[Text under study]:

╭──

The level of sophistication around data has increased quite a bit in the 20 years Ron Agresta has been working with SAS. “Back in the day, it would be no governance, minimal quality, and those capabilities were not well managed. Now the whole segment has shifted,” he said, and it’s much rarer to find companies of any size that don’t grasp the importance of data. “The level of awareness about data within companies is also on a spectrum,” he remarked in a recent DATAVERSITY® interview. There are digital natives working with people who are very limited in their data use and understanding.
He discussed a customer that’s been in business for a long time and the company has processes that run calculations for insurance rates, perform billing operations, and other basic functions. The same company has another part of their business that is much more into aggregating data, doing analytics, trying to figure out what businesses they should be in, and how they can make more revenue. “So we’re seeing both the spectrum outside, across companies, and also within companies.”
Current Challenges
The biggest hurdle that some of Agresta’s customers are facing is in the area of data integration. Because SAS has been doing data integration for such a long time, they assumed at first that the integration problem was solved. “Well, that is true, but not with things like moving data to the cloud,” because he now has customers moving some—or all—of their data and related data processes to the cloud. “We have these hybrid environments where it’s a little bit more challenging to do traditional data integration processes,” he said.
And when Data Governance starts to come into play, it brings a new level of complexity to the integration piece. “It’s almost like ‘what’s old is new again.’ It’s still data integration, but the flavor of it has changed,” because there are more types of data coming from more different sources of data. Data resides in multiple different locations, “And so we’ve got to go refight and re-win that battle on the integration side,” he said.

╰──

[What to work on]:
According to the article on data management challenges, in what area do some of Agresta's customers face their biggest hurdle?

[Data block]:

╭──

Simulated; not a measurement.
{"formula": "Sr5NbN5", "space_group": "Pbcm", "property": "barrier to an ion's migration", "of": {"ion": "Sr", "charge": 2, "mechanism": "interstitial", "path": "the easiest"}, "method": {"name": "HSE06 in a supercell, on paths from nudged elastic bands in the learned potential PET-MAD", "program": "The DFT code, with UPET 0.3.1 and ASE 3.30 for the paths", "known_error": "In our tests on 21 barriers of charged defects in insulators, nearly all of them vacancies, HSE06 missed the measured one by 0.16 eV on average and was too low in 17, where r²SCAN missed by 0.13 eV."}, "notes": ["The barrier is the least energy, above the lowest form of one isolated interstitial, at which the hops that were found join into an endless path. The energy to make the interstitial, its binding to other defects, and zero-point motion are left out.", "The potential's own figures, the hops' lengths and the size corrections come from structures that the learned potential PET-MAD relaxed and DFT didn't. The potential was trained on r²SCAN, and has no notion of charge.", "Each energy has its own size correction, for the strain between the defect and its periodic copies, which the potential finds in a cell of 264 atoms.", "HSE06 samples the supercell's whole zone with one special k-point.", "An element's sites are numbered in the order in which the structure lists them.", "The search follows a limited number of forms and hops, and can miss a lower path.", "Fixed settings of the search for hops, unless a run says otherwise: BFGS relaxes the defect's forms to 0.015 eV/Å or for 150 steps, whichever comes first. Each hop is first relaxed halfway along, in up to 5 of the roomiest ways past the atoms in between. Only hops that may bear on a barrier, and a few more, get a band, by one of those ways. Another way gets one only if its middle lies below that band's top, so a lower way can be missed. A band starts with 5 to 9 images between its ends, and has springs of 1 eV/Å² and the improved tangent. FIRE moves it to 0.3 eV/Å or for 25 steps, and then, with its top image climbing and looser limits for the others, to 0.04 eV/Å or for 80 steps. A band that passes a resting place is split there. A top image that hasn't settled is then moved on its own, by BFGS. A hop is given up if its ends relax to other places, if over 0.12 eV/Å is left on its top image, or if an atom jumps over 2.2 Å between images. In a larger cell BFGS relaxes each form and saddle to 0.01 eV/Å or for 110 steps, with a saddle kept from moving along its unstable mode, or along its band if none is found. It counts as lost there if its fastest atom's distance to one of its 4 nearest neighbours changes by over 0.3 Å. Any band still running 120 minutes into the search is stopped, and so is any relaxation at 180 minutes.", "Fixed settings of the denser bands in PET-MAD: up to 12 hops that still have no saddle, and may decide the easiest path or the barrier that was asked for, get such bands from two starts, and keep the lower. Those have 7 to 35 images between their ends, whatever number the run has set, and springs of 5 eV/Å². FIRE moves them whole for up to 250 steps, and only then do their top images climb, by BFGS. They are given up 220 minutes into the search, and in this potential the search's other two limits on time are 180 minutes longer than usual.", "Fixed settings of DFT's correction of a hop: it takes up to 10 quasi-Newton steps, which start from the potential's force constants and move no atom over 0.2 Å. They end once the next is predicted to change the energy by under 0.02 eV, or 0.06 after the last that is allowed, and that change is added. A saddle whose first forces reach 0.15 eV/Å (rms) is also tested by a step off it, if any step is left. HSE06 takes its own such steps after the semilocal functional's, from that one's geometry and force constants wherever it has settled the cell.", "The remaining notes are on the crystal's structure and ground state.", "The gap in r²SCAN is typically 20 to 30% too narrow, by our tests."], "structure": {"cell": {"a": 6.456, "b": 17.898, "c": 7.289}, "sites": [["Sr", "4c", 0.0412, 0.25, 0], ["Sr", "4d", 0.1855, 0.0805, 0.25], ["Sr", "4d", 0.495, 0.735, 0.25], ["Sr", "8e", 0.2913, 0.5753, 0.0065], ["Nb", "4d", 0.2783, 0.4069, 0.25], ["N", "4d", -0.0034, 0.4482, 0.25], ["N", "4d", 0.1423, 0.6761, 0.25], ["N", "4d", 0.4746, 0.489, 0.25], ["N", "8e", 0.352, 0.1539, 0.5317]], "relaxed_in": "r²SCAN", "starting_structure": "a measured one from the Crystallography Open Database"}, "values": {"barrier_eV": 0.16, "path_crosses_the_crystal": "along c", "hops_calculated_in_DFT": [{"between": "form A and form A", "atoms_move_in_step": false, "atoms_move_by_Å": [2.12, 1.4, 1.4], "saddle_above_the_lowest_form_eV": 0.16}], "energy_above_the_lowest_form_eV": {"form A": 0.0, "form C": 0.15, "form B": 0.18}, "neighbours_of_the_ion_that_moves_farthest": {"at_the_limiting_saddle": "3 N at 2.50 to 2.60 Å, 1 more N at 3.03 Å and 2 Nb at 3.34 to 3.85 Å", "nearest_other_atom_there": "Sr at 2.76 Å", "nearest_N_there_had_they_not_moved": "2.54 to 2.87 Å"}, "size_correction_in_the_barrier_eV": -0.05, "by_the_learned_potential_alone": {"barrier_eV": 0.11, "energies_along_the_limiting_hop_without_size_correction_eV": [0.0, 0.08, 0.16, 0.13, 0.09, 0.13, 0.15, 0.09, 0.0], "limiting_hop_bows_by_Å": 1.4}}, "ground_state": {"method": "r²SCAN", "program": "dft", "energy_above_hull_meV_per_atom": 0, "magnetic_order": "none"}, "notes_on_the_results": {"notes": ["The supercell has 88 atoms and repeats every 9.7 Å, with the crystal's lattice held. The interstitial is made by adding Sr²⁺, against a uniform background charge, so no polaron goes with it. The lattice is r²SCAN's, and HSE06's own could give another barrier. The potential has no notion of charge, so its own energies may be those of another charge.", "As the potential relaxes it, without DFT, the interstitial can rest in several forms. Form A is a pair of Sr atoms 2.80 Å apart, in place of one on a site of Sr1. Form B, which is 0.09 eV higher, is at (0.24, 0.83, 0.25), with 4 N at 2.51 to 2.88 Å, 2 Nb at 3.23 to 3.66 Å and 5 Sr at 2.84 to 3.21 Å. Form C, which is 0.10 eV higher, is at (0.20, 0.83, 0.15), with 4 N at 2.54 to 2.85 Å, 2 Nb at 3.48 to 3.63 Å, 3 Sr at 2.75 to 2.95 Å and 2 more Sr at 3.34 to 3.41 Å. Form D, which is 0.85 eV higher, is a pair of Sr atoms 2.91 Å apart, in place of one on a site of Sr4 (2 atoms of N have moved up to 1.6 Å).", "In the potential, and before any correction for the cell's size, the limiting hop has a resting place on the way, 0.07 eV below the saddle.", "For comparison, r²SCAN by the DFT code puts the limiting saddle 0.13 eV above the same form of the interstitial, with the same correction for the cell's size, where HSE06 has 0.16.", "On the interstitial as r²SCAN had relaxed it, HSE06 found forces of 0.18 eV/Å (rms), and took 1 step, which moved atoms by up to 0.03 Å. On the saddle as r²SCAN had relaxed it, HSE06 found forces of 0.18 eV/Å (rms), and took 1 step, which moved atoms by up to 0.04 Å.", "Of 120 candidate hops, the potential has a finished band for 59. The search dropped 13 of the 120 beforehand, for lying over about 5 eV halfway or for sliding to another resting place. With no correction for the cell's size, it has the limiting hop's top at 0.16 eV. The lowest hops that this calculation left to the potential are one from form A to form C, in which 2 atoms move together, by 1.40 and 1.16 Å, with its top at 0.14 eV; one from form C to form D, in which 3 atoms move together, by 3.15, 2.18 and 1.08 Å, at 0.90 eV; one from form B to form D, in which 3 atoms move together, by 3.15, 2.50 and 1.08 Å, at 0.90 eV. Those with no finished band include one from form C to form B, of 0.76 Å, whose roughly relaxed middle lies at 0.11 eV (though its saddle is probably over 0.15).", "In the supercell the potential has 0.16 eV for the saddle that limits its own easiest path, and on the same structures, with no atom moved, a second potential, PET-OMat, has 0.15 eV."]}, "run_times": {"this_property": ["HSE06 single point, 10 runs: from 26 s (44 atoms, 4 k-points) to 89 s (89 atoms, 1 k-point, charged cell) on 16 vCPUs, summing to 12 min.", "r²SCAN single point, 9 runs: from 18 s (44 atoms, 4 k-points) to 56 s (89 atoms, 1 k-point, charged cell) on 4 vCPUs, summing to 6.9 min.", "The learned potential PET-MAD, relaxations and nudged elastic bands for an interstitial's hops, then single points of the smaller cell in PET-OMat (89 atoms, at least 59 paths, minima and saddles relaxed again with 265 atoms): 5.3 h on 16 vCPUs (AMD EPYC).", "The learned potential PET-MAD, finite-difference Hessian to precondition DFT's steps, 4 runs (89 atoms): 65 s to 1.8 min each on 4 vCPUs (Intel Xeon), summing to 5.8 min.", "Together these used 88 vCPU-hours."]}}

╰──

[Reply]:
Data integration.